A few years ago, my diminutive Japanese wife and I were spending the night in a campground on the North Carolina side of the Great Smokies. There was a bear alert in the area, so we decided to sleep in the bed of our pick-up, which was covered by a camper top. We left the pleasant aroma of our cedar twig campfire and retired for the night.
As soon as we were settled cozily, I felt a very urgent need to fart. I had promised my wife that, as the quarters were so close, I would hold my farts in until the morrow. The pending fart felt like one of those that would not be denied, and that a "hold in" would be difficult, if not impossible; so I asked her if just one fart to ease my distended abdomen would be permissible. I pleaded my case like Clarence Darrow, like Johnny Cochran, drawing an ugly picture of my mauled body being buried in a closed casket just because she made me leave a secure location to fart among a frolicking pack of vicious bears.

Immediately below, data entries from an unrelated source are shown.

CeCo₉Si₄ is a metallic conductor, and has no band gap.

For NdPt₃Si, the band gap is zero.

How wide is the band gap in Y₄S₃(Si₂O₇)? It's 3.6 eV.

Eg(Mn₄Si₇) = 0.6 eV.

Mg₂SiO₄ is known to have a band gap of around 8.7 eV.

CePd₂Si₂ has a band gap of 0 eV. It is a metal.

What is the band gap of UAu₂Si₂? It has none, as it is a metal.

Take the band gap of CaMgSi to be 0.26 eV.

ZrRuSi is a metal, with no band gap.

CeSi₂ is a metallic conductor, and has no band gap.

Values from experiment

When KCl (Fm-3m, at 589 nm, NaCl structure, 298 K) is measured, the refractive index is 1.4907.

Hesitantly, she demurred to my request.
I am a man of my word, so there was only one fart -- but it was of an exceptionally long duration. It was hot enough to burn off what few hairs my anus possessed as cleanly as any depilatory cream could have done. My wife was not unduly upset, since there had been practically no sound -- just a soft gentle whooshing. Then our nostrils were assailed by the aroma. And there was nothing soft and gentle about it.
The stench was overpowering. I had Dutch-ovened not only my wife and the dog, but myself as well. No -- this was more than a Dutch oven. This was a pressure cooker!
Farts are always funny, so even my wife was laughing, but her laughter was somewhat muffled by the fact that both her hands were covering her nose and mouth. Our dog was taciturn through the ordeal as he lay with his muzzle between his paws, probably in a vain attempt to escape the smell.
My farts are usually stinky, but this one was among the top efforts of my entire life. On a scale of one to ten, this was an easy twelve or higher. The air was as thick as a pudding -- you could have carved out a chunk, gift-wrapped it, and shipped it to someone. They would probably have been less than appreciative when they opened it, but it could have been done.
What could have brought about this gaseous wonder?!? Was it the potato salad that had gone too long un-refrigerated? Was it the baked beans that I had purchased in a small mountain store, where most of the dusty cans were probably out of date? Perhaps the bottle of sticky-sweet scuppernong wine I had purchased at a hillbilly winery back in Tennessee?
Campers adjacent to us were mumbling about our gleeful cackling, which was interspersed with gags, so we had to stop so as not to incur their wrath. I could imagine being tied securely, doused with the juice from a can of sardines, placed somewhere in the surrounding woods, and left for the bears. I opened the tailgate and let the fart fumes mingle with the chilly, clean mountain air.
Bears have extremely keen senses of smell, so I feel confident that the campsite was made safer by my fart. After one sniff, all the bears within a five-mile radius, I am sure, headed in the opposite direction.